The majority of Soviet scholars were critical of the original theory, while post-Soviet scholars of the CIS countries tend to take this theory into account and even use it as a basis for further development (Tishkov 1997, 26). In Russia, this is generally connected with the revival of a popular and politically defined idea of Eurasianism, “Yevrasiystvo,” that later developed into “neo-Eurasianism” and evolved into the pseudo-scientific neo-imperialist semi-official state ideology of Putin’s regime (Putin’s Eurasianism). Considering that neo-Eurasianism is crucial to understanding Russian state ethno-geopolitics it will be analyzed separately in Chapter 4.
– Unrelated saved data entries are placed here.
Approximate values from a learned model for materials that may not exist (not first-principles results).

| Crystal | Functional | Remark | Work of separation [J/m²] |
|---|---|---|---|
| P-6m2 ZrTe(11-20) on P63/mmc Lu(0001), fit 2 | ML-r²SCAN+rVV10 | this method failed a lab check | 2.4 |
| cubic barium fluoride (110)/tetragonal copper indium sulfide (110) stack, lattice match 2 | ML-r²SCAN+rVV10 | this method failed a lab check | 0.6 |
| cubic aluminum arsenide (100)/cubic SiC2N4 (100) stack | ML-r²SCAN+rVV10 | this method failed a lab check | 1.4 |
| orthorhombic strontium stannate (010)/rhombohedral Bi2Te2S (0001) stack | ML-r²SCAN+rVV10 | this method failed a lab check | 0.5 |
| orthorhombic Y3Ge4 (001)/cubic lithium antimonide (110) stack, lattice match 2 | ML-r²SCAN+rVV10 | this method failed a lab check | 1.1 |
| tetragonal magnesium fluoride (110)/γ′-Cu3Al (100) stack | ML-r²SCAN+rVV10 | this method failed a lab check | 0.7 |
| trigonal Ho2O2Se (0001)/rhombohedral Ge4As2Te7 (0001) stack | ML-r²SCAN+rVV10 | this method failed a lab check | 0.3 |
| tetragonal iron palladium (100)/cubic platinum diphosphide (110) stack | ML-r²SCAN+rVV10 | this method failed a lab check | 3.2 |
| cubic cobalt aluminide (110)/cubic beryllium sulfide (110) stack | ML-r²SCAN+rVV10 | this method failed a lab check | 1.1 |
| ferroelectric orthorhombic zirconia (100)/kesterite CZTS (001) stack, lattice match 2 | ML-r²SCAN+rVV10 | this method failed a lab check | 1.0 |
| δ-Ni2Si (101)/tetragonal neodymium oxybromide (001) stack | ML-r²SCAN+rVV10 | this method failed a lab check | 0.4 |
| cubic ruthenium aluminide (110)/zircon-type hafnium silicate (101) stack | ML-r²SCAN+rVV10 | this method failed a lab check | 1.4 |
| cubic cadmium telluride (110)/tetragonal lead titanate (100) stack | ML-r²SCAN+rVV10 | this method failed a lab check | 0.4 |
| cubic Mo3Ga (100)/cubic MgAu (100) stack | ML-r²SCAN+rVV10 | this method failed a lab check | 3.0 |
| cubic SrTl (110)/hexagonal SrAgP (10-10) stack | ML-r²SCAN+rVV10 | this method failed a lab check | 1.1 |
| bcc niobium (100)/tetragonal tin (100) stack | ML-r²SCAN+rVV10 | this method failed a lab check | 3.1 |
| M-LiTa3O8 (110)/rhombohedral MgPdF6 (21-3-2) stack | ML-r²SCAN+rVV10 | this method failed a lab check | 0.9 |
| tetragonal bismuth oxyfluoride (001)/ferroelectric orthorhombic zirconia (100) stack, lattice match 2 | ML-r²SCAN+rVV10 | this method failed a lab check | 1.3 |
| chalcopyrite CuBS2 (110)/orthorhombic ScAlN2 (100) [wurtzite (11-20)] stack | ML-r²SCAN+rVV10 | this method failed a lab check | 1.2 |
| rhombohedral LiPb (01-12)/tetragonal tungsten trioxide (001) stack | ML-r²SCAN+rVV10 | this method failed a lab check | 1.5 |
| cubic yttrium oxide (110)/tetragonal tin dioxide (100) stack | ML-r²SCAN+rVV10 | this method failed a lab check | 1.3 |
| B1 sodium iodide (100)/hexagonal Nb3Te4 (10-10) stack | ML-r²SCAN+rVV10 | this method failed a lab check | 0.4 |
| R-3c CaCO3(10-14) on F-43m AlP(110) | ML-r²SCAN+rVV10 | this method failed a lab check | 1.0 |
| tetragonal BaCu2O2 (100)/rhombohedral gallium oxide (01-12) stack | ML-r²SCAN+rVV10 | this method failed a lab check | 1.6 |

In post-Soviet Ukraine, Gumilev was initially considered to be valuable probably because of the pendulum effect: everything which was discouraged in the Soviet time must be worth considering. A celebrity edition of Short Encyclopedia of Ethno-State Science (Nationhood and Statehood), by the National Ukrainian Academy of Science (NUAS) was a good example. A whole set of entries in this Encyclopedia dealing with ethnic and national phenomena reflect to various degrees the conceptualizations of Gumilev. In some cases there is no reference to Gumilev; his terminology is used out of context and employed to illustrate the authors’ own positions. Such approaches were often incoherent, since Gumilev’s terms cannot exist outside his bio-spherical theory (Mala 1996).
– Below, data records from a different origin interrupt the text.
## a-SiO2-MgO-Al2O3 (29.4 mol% MgO and 13 mol% Al2O3, balance SiO2)
ML-r²SCAN results
remark: a learned potential made the glass
formation energy per atom: -2.96 eV/atom

## Si2Ni3Pd3Pb4 (space group Pmm2)
ML-r2SCAN+rVV10 results
shear modulus μ: 34.6 GPa

## crystalline Ti3TaC4/a-HfSiO4 stack
ML-r²SCAN results
remark: a learned potential made the glass; this method failed a lab check
gate electrode EWF: 4.61 eV

## YTiB4 (space group I4/mmm)
ML-r²SCAN results
predicted band-gap energy: 0.00 eV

Generally speaking, we can state that there is a certain consistency among various approaches and types of terminology when we consider such phenomena as “national” and “ethnic community.” So, for instance, the meaning of the term “nation” (as a group of people which become distinct within industrial society) for most of the English-language literature coincides with the meaning of ESO (within capitalist/socialist/post-communist society) for the Soviet tradition and much of the current Ukrainian and Russian academic literature. The term “ethnic community” is understood as a large group of people with a collective name, self-identity, distinct language, culture and territory. But from a political and international (legal) status, it is often defined as ‘ethnie’ within the English- and French-language literature and ‘ethnicos’ within Soviet and post-Soviet social sciences. Debate more often concerns the content of these terms and their character, such as “natural” or “imagined.” The key concept for such debates is one of “national consciousness” or “national identity.”